STANLIB Global Bond Feeder comment - Mar 13 - Fund Manager Comment31 May 2013
Fund Review
The fund had a good rand return in the quarter of 5.9%, although this translates into a negative dollar return of 3.6%, when one takes account of the fall in the rand (9% against the dollar, 6.4% against the euro and 0.5% against the pound). For the year to end March the fund did 23.9% in rands and 2.9% in dollars, again helped materially by a 17% decline in the rand versus the dollar.

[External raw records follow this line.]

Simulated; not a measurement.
{"formula": "Ag3Cr(NH3)6(CN)6·2H2O", "space_group": "P-1", "property": "band gap", "method": {"name": "HSE06, without phonons or spin–orbit coupling", "program": "dft", "known_error": "In our tests on 44 magnetic insulators of 3d metals, HSE06 missed the measured gap, mostly an edge of absorption, by 0.7 eV on average, and was usually too wide."}, "notes": ["The least direct gap is taken within one spin.", "Excitations within a partly filled d shell can absorb light far below this gap.", "Coordinates of k are in the reciprocal axes of the conventional cell.", "The remaining notes are on the crystal's structure and ground state.", "r²SCAN+rVV10 can choose the wrong magnetic order, or give one to a crystal that really has none."], "caution": "The crystal's structure or ground state is in some doubt; see the notes after the results.", "structure": {"cell": {"a": 6.945, "b": 7.824, "c": 8.831, "alpha": 88.46, "beta": 88.83, "gamma": 74.87}, "sites": [["Ag", "1a", 0, 0, 0], ["Ag", "2i", 0.4431, 0.8051, 0.9742], ["Cr", "1g", 0, 0.5, 0.5], ["C", "2i", 0.0883, 0.2167, 0.0622], ["C", "2i", 0.3846, 0.9349, 0.7686], ["C", "2i", 0.4654, 0.6737, 0.1798], ["O", "2i", 0.1551, 0.9798, 0.3758], ["N", "2i", 0.0138, 0.3514, 0.7007], ["N", "2i", 0.1487, 0.334, 0.1005], ["N", "2i", 0.1453, 0.6677, 0.6002], ["N", "2i", 0.2721, 0.3415, 0.429], ["N", "2i", 0.3458, 0.0041, 0.6508], ["N", "2i", 0.4765, 0.605, 0.299], ["H", "2i", 0.0627, 0.5726, 0.2137], ["H", "2i", 0.0516, 0.7879, 0.6276], ["H", "2i", 0.0433, 0.7555, 0.3105], ["H", "2i", 0.1563, 0.3016, 0.7369], ["H", "2i", 0.2507, 0.6937, 0.5277], ["H", "2i", 0.2576, 0.2889, 0.3267], ["H", "2i", 0.2199, 0.9883, 0.4721], ["H", "2i", 0.2194, 0.6135, 0.6954], ["H", "2i", 0.3342, 0.2393, 0.5015], ["H", "2i", 0.2643, 0.9555, 0.3032], ["H", "2i", 0.3724, 0.4153, 0.4106]], "relaxed_in": "r²SCAN+rVV10", "starting_structure": "a calculated one from the Materials Cloud three-dimensional crystals database, as copied in the data set Massive Atomic Diversity"}, "values": {"band_gap_eV": 4.28, "gap_type": "indirect, but nearly direct", "valence_top_at": "zone-boundary point k = (0, 0.5, 0)", "conduction_bottom_at": "zone-boundary point k = (0.5, 0, 0.5)", "least_direct_gap_eV": 4.29, "least_direct_gap_at": "zone-boundary point k = (0.5, 0, 0.5)"}, "ground_state": {"method": "r²SCAN+rVV10", "program": "dft", "energy_above_hull_meV_per_atom": 151, "band_gap_eV": 3.22, "magnetic_order": "ferromagnetic", "kind_of_order_is_decided_in_this_method": false}, "notes_on_the_results": {"notes": ["Both edges belong to the majority spin.", "The remaining notes are on the crystal's structure and ground state.", "The crystal's relaxation moved far from the starting structure.", "The magnetic order is undecided, since the lowest states are too close to rank with confidence."]}, "run_times": {"this_property": ["HSE06 single point with band energies (46 atoms, 12 k-points, bands at 11 k-points, spin-polarised): 97 s on 16 vCPUs (AMD EPYC)."]}}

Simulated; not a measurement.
{"formula": "Cs2NaScBr6", "space_group": "Fm-3m", "property": "band gap", "method": {"name": "HSE06, without phonons or spin–orbit coupling, but for the values that name the coupling", "program": "dft"}, "values": {"band_gap_eV": 4.54, "gap_type": "direct", "valence_top_at": "Γ", "conduction_bottom_at": "Γ", "least_direct_gap_eV": 4.54, "band_gap_with_spin_orbit_eV": 4.44}, "structure": {"cell": {"a": 10.977}, "sites": [["Cs", "8c", 0.25, 0.25, 0.25], ["Na", "4a", 0, 0, 0], ["Sc", "4b", 0.5, 0.5, 0.5], ["Br", "24e", 0.2597, 0, 0]], "relaxed_in": "r²SCAN+rVV10", "starting_structure": "a calculated one from the Materials Project"}, "ground_state": {"method": "r²SCAN+rVV10", "program": "dft", "energy_above_hull_meV_per_atom": 0, "band_gap_eV": 3.55, "magnetic_order": "none"}, "notes_on_the_results": {"notes": ["The gap with spin–orbit coupling is HSE06's, less the 0.10 eV that the coupling takes from the gap in r²SCAN on this structure."], "on_the_method": {"known_error": "In our tests on ten ionic halides to which it gave 4 to 6 eV, HSE06 was 1.1 to 2.6 eV narrower than the measured band gap."}}, "run_times": {"this_property": ["HSE06 single point with band energies (10 atoms, 16 k-points, bands at 2 k-points): 7 s on 16 vCPUs (AMD EPYC).", "r²SCAN single point, 2 runs (10 atoms): 5 s (3×3×3 k-mesh) and 6 s (5×5×5 k-mesh) on 4 vCPUs.", "r²SCAN single point with band energies, 2 runs (10 atoms, 3×3×3 k-mesh): 6 s (bands at 21 k-points) and 6 s (bands at 5 k-points) on 4 vCPUs.", "r²SCAN+SOC single point with band energies (10 atoms, 3×3×3 k-mesh, with a search for the band edges over many further k-points): 6 s on 16 vCPUs (AMD EPYC).", "Together these used 5.0 vCPU-minutes.", "Of these, the runs added for a study of the band edges with spin–orbit coupling (methods run: r²SCAN, r²SCAN+SOC) used 3.1 vCPU-minutes.", "A calculation may also rest on runs that weren't added for it."]}}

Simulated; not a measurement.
{"formula": "C10H10Br2CdN2S2", "space_group": "Fdd2", "property": "band gap", "method": {"name": "HSE06, without phonons or spin–orbit coupling, but for the values that name the coupling", "program": "dft", "known_error": ""}, "notes": ["Coordinates of k are in the reciprocal axes of the conventional cell."], "structure": {"cell": {"a": 12.939, "b": 28.383, "c": 7.822}, "sites": [["N", "16b", 0.0526, 0.14, 0], ["H", "16b", -0.0003, 0.1614, 0.0599], ["H", "16b", -0.0195, 0.4006, 0.0223], ["H", "16b", -0.0055, 0.3124, 0.0442], ["H", "16b", 0.1107, 0.0264, 0.948], ["H", "16b", 0.1297, 0.199, 0.9143], ["Cd", "8a", 0, 0, 0.2686], ["C", "16b", 0.0405, 0.0926, 0.0148], ["C", "16b", 0.044, 0.384, 0.0892], ["C", "16b", 0.0521, 0.3349, 0.1023], ["C", "16b", 0.1168, 0.0644, 0.9389], ["C", "16b", 0.1313, 0.1608, 0.9161], ["S", "16b", 0.068, 0.4275, 0.6181], ["Br", "16b", 0.0879, 0.2762, 0.6956]], "relaxed_in": "r²SCAN+rVV10", "starting_structure": "a measured one from the Crystallography Open Database"}, "values": {"band_gap_eV": 3.56, "gap_type": "indirect", "valence_top_at": "zone-boundary point k = (0.5, 0.5, 0.5)", "conduction_bottom_at": "Γ", "least_direct_gap_eV": 3.6, "least_direct_gap_at": "Γ", "band_gap_with_spin_orbit_eV": 3.55}, "ground_state": {"method": "r²SCAN+rVV10", "program": "dft", "energy_above_hull_meV_per_atom": 198, "band_gap_eV": 2.83, "magnetic_order": "none"}, "notes_on_the_results": {"notes": ["The gap with spin–orbit coupling is HSE06's, less the 0.01 eV that the coupling takes from the gap in r²SCAN on this structure."]}, "run_times": {"this_property": ["HSE06 single point with band energies (54 atoms, 15 k-points, bands at 5 k-points): 73 s on 32 vCPUs (Intel Xeon).", "r²SCAN single point (54 atoms, 15 k-points): 47 s on 4 vCPUs (Intel Xeon).", "r²SCAN single point (54 atoms, 75 k-points): 17 s on 16 vCPUs (AMD EPYC).", "r²SCAN single point with band energies, 3 runs (54 atoms, 15 k-points): from 30 s (bands at 15 k-points) to 44 s (bands at 22 k-points) on 16 vCPUs (Intel Xeon), summing to 1.9 min.", "r²SCAN+SOC single point with band energies (54 atoms, 15 k-points, with a search for the band edges over many further k-points): 4.1 min on 16 vCPUs (Intel Xeon).", "Together these used 2.4 vCPU-hours.", "Of these, the runs added for a study of the band edges with spin–orbit coupling (methods run: r²SCAN, r²SCAN+SOC) used 1.7 vCPU-hours.", "A calculation may also rest on runs that weren't added for it."]}}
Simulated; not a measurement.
{"formula": "KMnF3", "space_group": "Pnma", "property": "electronic permittivity and Born charges", "method": {"name": "HSE06 perturbation theory, with the ions held, on the structure from r²SCAN+U (U = 1.7 eV on Mn), in its magnetic order", "program": "dft", "known_error": "In our tests of HSE06 on 15 magnetic insulators, beside four in which it gave no value or didn't finish, the electronic permittivity was typically 6% from the measured one, and no crystal's mean error was much over 10%, except in two compounds of Eu, whose values were 20 and 51% too high."}, "notes": ["The indices and the reflectance, at normal incidence, hold well below the gap and above the vibrations, and the polarisability is by Clausius and Mossotti's relation. A single permittivity is a mean over directions, and the single index and the reflectance follow from the mean electronic permittivity. The principal indices are listed lowest first, and the birefringence is their spread.", "Tensors have x along a and y in the plane of a and b, and a Born tensor is that of the atom at its site's listed position, with a row for each direction of the field. An element's sites are numbered in the structure's order.", "The structure's stability wasn't tested in HSE06.", "The remaining notes are on the crystal's structure and ground state.", "In our tests on five chlorides and bromides, the gap in r²SCAN with a U was up to 1.5 eV too narrow. We have tested no fluoride, whose gap may be several eV too narrow.", "r²SCAN+U can choose the wrong magnetic order, or give one to a crystal that really has none."], "values": {"electronic_permittivity": 2.16, "refractive_index": 1.47, "principal_refractive_indices": [1.47, 1.471, 1.472], "birefringence": 0.002, "reflectance_below_the_gap": 0.036, "electronic_polarisability_Å3_per_formula_unit": 4.89, "electronic_permittivity_tensor": [[2.16, 0, 0], [0, 2.16, 0], [0, 0, 2.17]], "born_charges_e": [{"site": "K", "mean": 1.19, "tensor": [[1.18, 0, 0.03], [0, 1.19, 0], [0.03, 0, 1.19]]}, {"site": "Mn", "mean": 2.34, "tensor": [[2.33, -0.01, -0.02], [-0.01, 2.34, -0.03], [0.03, 0.04, 2.35]]}, {"site": "F1", "mean": -1.17, "tensor": [[-0.88, 0, -0.01], [0, -1.74, 0], [0, 0, -0.91]]}, {"site": "F2", "mean": -1.17, "tensor": [[-1.31, 0.01, 0.42], [0.01, -0.89, 0], [0.42, 0, -1.32]]}]}, "measured": ["Measured on KMnF3 (cubic perovskite, Pm-3m): electronic permittivity 2.1.", "Measured on KMnF3 (cubic, Pm-3m): electronic permittivity 2.1 (300 K, infrared reflection).", "Measured on KMnF3 (cubic, Pm-3m): refractive index 1.4543 (at 435.8 nm, 298 K).", "Measured on KMnF3 (cubic, Pm-3m): refractive index 1.4464 (at 605 nm, 298 K).", "Measured on KMnF3 (cubic, Pm-3m): refractive index 1.4484 (at 546.1 nm, 298 K)."], "structure": {"cell": {"a": 5.906, "b": 8.368, "c": 5.929}, "sites": [["K", "4c", 0.0136, 0.25, 0.4979], ["Mn", "4a", 0, 0, 0], ["F", "4c", 0.4954, 0.25, 0.5436], ["F", "8d", 0.2277, 0.5224, 0.7277]], "relaxed_in": "r²SCAN+U (U = 1.7 eV on Mn)", "starting_structure": "a calculated one from the Materials Project"}, "ground_state": {"method": "r²SCAN+U", "program": "dft", "energy_above_hull_meV_per_atom": 0, "magnetic_order": "antiferromagnetic"}, "run_times": {"this_property": ["HSE06 single point (20 atoms, 8 k-points, spin-polarised): 30 s on 16 vCPUs (Intel Xeon).", "HSE06 DFPT permittivity and Born charges with their ground state (20 atoms, 8 k-points, further k-points of its own for the field's response, spin-polarised): 9.6 min on 16 vCPUs (Intel Xeon).", "Together these used 2.7 vCPU-hours."]}}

It was one of the tougher quarters for global bonds as bond yields rose in the US (from 2.95% to 3.1% for the US government 30 year bond) and other developed markets, as global economies showed signs of recovering; although yields did fall back again towards the end of March. Also the dollar firmed against most currencies, especially emerging market currencies. The portfolio, managed by Brandywine, continues to hold nothing in Japanese bonds (versus 18% for the benchmark) and very little in Europe (5.4% versus 25% for the benchmark), whilst remaining heavily overweight in the US (50% versus 36%). The portfolio is still very overweight in emerging market bonds (25.7% of the fund), including 3.6% in South African bonds. The biggest such holding is the 6.6% in Polish bonds (including the Polish zloty). The portfolio is holding just over 10% in cash too. The portfolio's modified duration (sensitivity to changes in bond yields) was cut from 4.8 at end January to 3.7 by end February, way below the benchmark's 5.99. Government or government agencies comprise 75% of the portfolio, with corporate bonds at just 8.5%. The yield to maturity is 2.66%.

Looking Ahead
Continuing big quantitative easing programs in the US, Japan and UK - buying of government bonds by the central banks - looks likely to keep bond yields reasonably in check, as will anchored short rates. So far there has been no sign of switching out of bonds into equities. The equity purchases have come out of cash. US ten year bond yields have recently dropped back from 2.1% to 1.75%.

So although STANLIB is recommending an underweight in global bonds, it looks like this asset class will retain favour as a diversifier in a portfolio, for example if "risk-off" strikes again, i.e. equities sell off, which frequently occurs in the May to September period.